Hi Kirill, Kirill Korotaev wrote:
2. CPU scheduler - Do you have any benchmarks of CKRM CPU scheduler? For example, Java Volano benchmark? What is the overhead of CKRM CPU scheduler on SMP system compared to native Linux CPU scheduler?
I tried lat_ctx in lmbench and Volano benchmark, but I cannot measure any performance regression. At least, the overhead is less than the measuring error limit. In addition, it is not yet another bland new CPU scheduler, but an extension for the O(1) scheduler. Basic strategy is that counting load average for each class and if the controller detects load imbalance in terms of the guarantee(weight) of class, it shortens process time slice to balance the load.
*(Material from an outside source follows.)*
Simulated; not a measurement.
{"formula": "AgCuGa2Te2Se2", "space_group": "C2", "property": "phonon spectrum", "method": {"name": "harmonic phonons by finite displacements in r²SCAN+rVV10", "program": "The DFT code for the forces and phonopy 4.13 for the interpolation, with our own scripts for the force constants and sums", "known_error": "In our tests of r²SCAN on insulators without moments, the highest optical frequency at Γ, without any longitudinal shift, was typically 1.3% from the measured one (91 crystals) and the entropy at 298 K 1.2% (62), with nine in ten within about 6 and 4%, but one soft polar mode was 30% too low."}, "notes": ["The force constants are from frozen waves at 6 distinct wavevectors, on a superlattice that is at least 11 Å across.", "The LO–TO splitting is from Born charges and ε∞ found by perturbation theory with r²SCAN.", "The optical frequencies at Γ are without the shift of the longitudinal modes.", "The sums over the modes are given whether or not the crystal survives to each temperature, and leave out anharmonicity and thermal expansion.", "An instability between the calculated wavevectors could be missed, as could a weak one to a uniform strain.", "The Debye temperature is that of a Debye spectrum with the same mean frequency, and can lie far from the usual one, which rests on the sound waves.", "The dispersion's lines are in the reciprocal axes of the conventional cell, and run from Γ up to the wave that doubles the primitive cell. A point with * is interpolated, which is least sure for the lowest branches, and can make a real mode imaginary. At ζ = 0 the longitudinal modes have their shift for that direction.", "Wavevectors q are in the reciprocal axes of the conventional cell. After ≡ comes the shortest equivalent one.", "The values leave out spin–orbit coupling.", "The remaining notes are on the crystal's structure and ground state.", "r²SCAN+rVV10 puts Cu's and Ag's filled d levels too high, so such a compound's gap is typically 0.6 to 1.1 eV too narrow, and can close.", "With spin–orbit coupling a gap in r²SCAN+rVV10 is usually too narrow, so it needn't be nearer the real one than the gap without."], "values": {"has_imaginary_modes": false, "highest_frequency_cm-1": 243, "optical_frequencies_at_gamma_cm-1": [36, 42, 61, 75, 76, 82, 128, 137, 142, 152, 162, 163, 166, 171, 172, 211, 212, 215, 219, 228, 231], "highest_longitudinal_frequency_at_gamma_cm-1": 243, "frequencies_at_zone_boundary_cm-1": {"q = (1, 0, 1/2)": [32, 39, 40, 42, 49, 50, 71, 71, 116, 119, 133, 134, 146, 162, 165, 167, 169, 180, 208, 218, 219, 223, 233, 234], "q = (1, 0, 0) ≡ (0, 1, 0)": [33, 37, 48, 48, 52, 58, 63, 64, 97, 106, 130, 142, 154, 163, 163, 169, 170, 175, 207, 218, 219, 230, 238, 243], "q = (0, 0, 1/2)": [33, 38, 40, 44, 45, 53, 71, 73, 117, 118, 125, 135, 155, 161, 162, 168, 173, 175, 210, 215, 221, 223, 229, 239], "q = (1/2, 1/2, 0)": [38, 40, 46, 57, 60, 68, 73, 78, 103, 105, 126, 132, 149, 156, 158, 167, 174, 179, 205, 217, 222, 226, 230, 240], "q = (1/2, 1/2, 1/2)": [39, 41, 45, 58, 61, 66, 76, 78, 101, 104, 129, 132, 149, 152, 162, 168, 174, 178, 204, 213, 224, 228, 232, 237]}, "dispersion_cm-1": {"(ζ, 0, 0)": {"ζ = 0": [0, 0, 0, 36, 42, 61, 75, 76, 82, 128, 138, 142, 152, 162, 164, 166, 171, 172, 212, 214, 218, 221, 231, 239], "ζ = 1/4*": [26, 29, 40, 48, 50, 60, 71, 76, 81, 126, 131, 140, 150, 160, 163, 166, 170, 176, 208, 217, 220, 224, 230, 239], "ζ = 1/2*": [38, 43, 44, 54, 65, 68, 70, 76, 94, 119, 120, 134, 148, 154, 160, 167, 174, 178, 205, 218, 222, 227, 229, 240], "ζ = 3/4*": [37, 41, 46, 55, 58, 62, 64, 69, 103, 110, 127, 133, 153, 156, 161, 166, 176, 177, 210, 212, 222, 227, 236, 240], "ζ = 1": [33, 37, 48, 48, 52, 58, 63, 64, 97, 106, 130, 142, 154, 163, 163, 169, 170, 175, 207, 218, 219, 230, 238, 243]}, "(0, ζ, 0)": {"ζ = 0": [0, 0, 0, 36, 42, 61, 76, 76, 82, 128, 137, 143, 152, 162, 163, 170, 172, 172, 211, 215, 217, 219, 228, 244], "ζ = 1/4*": [12, 15, 26, 37, 43, 60, 74, 74, 80, 128, 138, 141, 152, 158, 163, 171, 172, 174, 210, 217, 217, 221, 230, 243], "ζ = 1/2*": [24, 27, 40, 45, 47, 62, 70, 70, 73, 129, 134, 140, 153, 157, 163, 171, 171, 175, 208, 217, 218, 225, 233, 243], "ζ = 3/4*": [31, 34, 45, 48, 49, 63, 66, 66, 80, 120, 130, 141, 154, 160, 163, 170, 170, 175, 207, 218, 219, 229, 236, 243], "ζ = 1": [33, 37, 48, 48, 52, 58, 63, 64, 97, 106, 130, 142, 154, 163, 163, 169, 170, 175, 207, 218, 219, 230, 238, 243]}, "(0, 0, ζ)": {"ζ = 0": [0, 0, 0, 36, 42, 61, 75, 76, 82, 128, 138, 142, 152, 162, 164, 166, 171, 173, 212, 213, 215, 221, 231, 242], "ζ = 1/8*": [14, 22, 37, 37, 45, 62, 71, 79, 82, 127, 133, 142, 151, 161, 163, 168, 170, 175, 210, 214, 216, 222, 231, 242], "ζ = 1/4*": [27, 38, 39, 46, 61, 66, 72, 73, 79, 124, 128, 141, 150, 159, 164, 168, 171, 176, 209, 216, 218, 223, 230, 240], "ζ = 3/8*": [35, 40, 42, 43, 54, 58, 65, 77, 99, 124, 128, 136, 152, 159, 165, 169, 173, 174, 209, 216, 220, 223, 229, 239], "ζ = 1/2": [33, 38, 40, 44, 45, 53, 71, 73, 117, 118, 125, 135, 155, 161, 162, 168, 173, 175, 210, 215, 221, 223, 229, 239]}}, "density_of_states": {"bin_width_cm-1": 20, "percent_of_modes": [0, 7, 13, 13, 2, 4, 10, 9, 16, 1, 9, 14, 1]}, "mean_frequency_cm-1": 135, "mean_frequency_by_element_cm-1": {"Ag": 83, "Cu": 116, "Ga": 166, "Te": 121, "Se": 152}, "debye_temperature_of_the_mean_frequency_K": 258, "widest_gap_cm-1": 21, "branch_groups": [{"branches": 18, "range_cm-1": [0, 182], "kinetic_energy_percent": {"Te": 29, "Se": 24, "Ag": 17, "Cu": 17, "Ga": 14}}, {"branches": 6, "range_cm-1": [203, 243], "kinetic_energy_percent": {"Ga": 58, "Se": 27, "Te": 14}}], "zero_point_energy_meV_per_atom": 25.0, "vibrational_free_energy_meV_per_atom": {"50 K": 24, "100 K": 17, "200 K": -8, "298 K": -45, "600 K": -201, "1000 K": -468}, "vibrational_entropy_J_per_K_mol_atoms": {"50 K": 7.0, "100 K": 16.8, "200 K": 31.1, "298 K": 40.5, "600 K": 57.5, "1000 K": 70.2}, "isochoric_heat_capacity_J_per_K_mol_atoms": {"50 K": 10.2, "100 K": 18.0, "200 K": 22.7, "298 K": 23.9, "600 K": 24.7, "1000 K": 24.8}, "isochoric_specific_heat_at_298_K_J_per_g_K": 0.264, "mean_on_site_force_constant_N_per_m": {"Ag": 59, "Cu": 60, "Ga": 135, "Te": 137, "Se": 126}}, "structure": {"cell": {"a": 8.38, "b": 11.56, "c": 5.911, "beta": 134.21}, "sites": [["Ag", "2a", 0, 0, 0], ["Cu", "2b", 0, 0.7792, 0.5], ["Ga", "2a", 0, 0.5096, 0], ["Ga", "2b", 0, 0.2717, 0.5], ["Te", "4c", 0.2378, 0.6477, 0.9853], ["Se", "4c", 0.2315, 0.3855, 0.466]], "relaxed_in": "r²SCAN+rVV10", "starting_structure": "a calculated one from the Materials Project"}, "ground_state": {"method": "r²SCAN+rVV10", "program": "dft", "energy_above_hull_meV_per_atom": 34, "magnetic_order": "none"}, "notes_on_the_results": {"notes": ["The zone's boundary is listed only where a wave doubles the cell. The softest mode there has 45% of its kinetic energy on Te and 43% on Ag, and moves the atoms mostly along a. Ag moves furthest."]}, "run_times": {"this_property": ["r²SCAN+rVV10 single point, 117 runs: from 12 s (8 atoms, 256 k-points) to 40 s (16 atoms, 128 k-points) on 16 vCPUs (AMD EPYC), summing to 58 min.", "r²SCAN DFPT permittivity and Born charges with their ground state (8 atoms, 200 k-points, further k-points of its own for the field's response): 1.9 min on 16 vCPUs (AMD EPYC).", "phonopy, phonon spectrum and thermal properties from given force constants (8 atoms): 2 s on 4 vCPUs (Intel Xeon).", "phonopy, phonon density of states from given force constants (8 atoms): 2 s on 4 vCPUs (Intel Xeon).", "phonopy, phonon dispersion from given force constants (8 atoms): 1 s on 4 vCPUs (Intel Xeon).", "Together these used 16 vCPU-hours."]}}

The heart of the CPU controller is about 300 lines with 50 lines patch against O(1) scheduler. = Volano benchmark = - vanilla 2.4.16 java.vendor = Sun Microsystems Inc. java.vendor.url = http://java.sun.com/ java.version = 1.4.2_10 java.class.version = 48.0 java.compiler = null os.name = Linux os.version = 2.6.14-default os.arch = i386 VolanoMark version = 2.5.0.9 Messages sent = 20000 Messages received = 380000 Total messages = 400000 Elapsed time = 19.328 seconds Average throughput = 20695 messages per second - 2.4.16 + ckrm-f0.4 + cpurc-v0.2 java.vendor = Sun Microsystems Inc. java.vendor.url = http://java.sun.com/ java.version = 1.4.2_10 java.class.version = 48.0 java.compiler = null os.name = Linux os.version = 2.6.14-f0.4-v0.2-default os.arch = i386 VolanoMark version = 2.5.0.9 Messages sent = 20000 Messages received = 380000 Total messages = 400000 Elapsed time = 19.249 seconds Average throughput = 20780 messages per second = lat_ctx -s 0 -N 3000 2 4 8 16 32 64 128 256 = - vanilla 2.4.16 "size=0k ovr=1.25 2 0.60 4 0.63 8 0.79 16 0.91 32 0.97 64 0.99 128 1.54 256 2.25 - 2.4.16 + ckrm-f0.4 + cpurc-v0.2 "size=0k ovr=0.88 2 0.68 4 0.68 8 0.80 16 0.84 32 0.82 64 0.80 128 1.08 256 1.99
- Is CKRM CPU scheduler SMP-scalable? Do you have any benchmark results available?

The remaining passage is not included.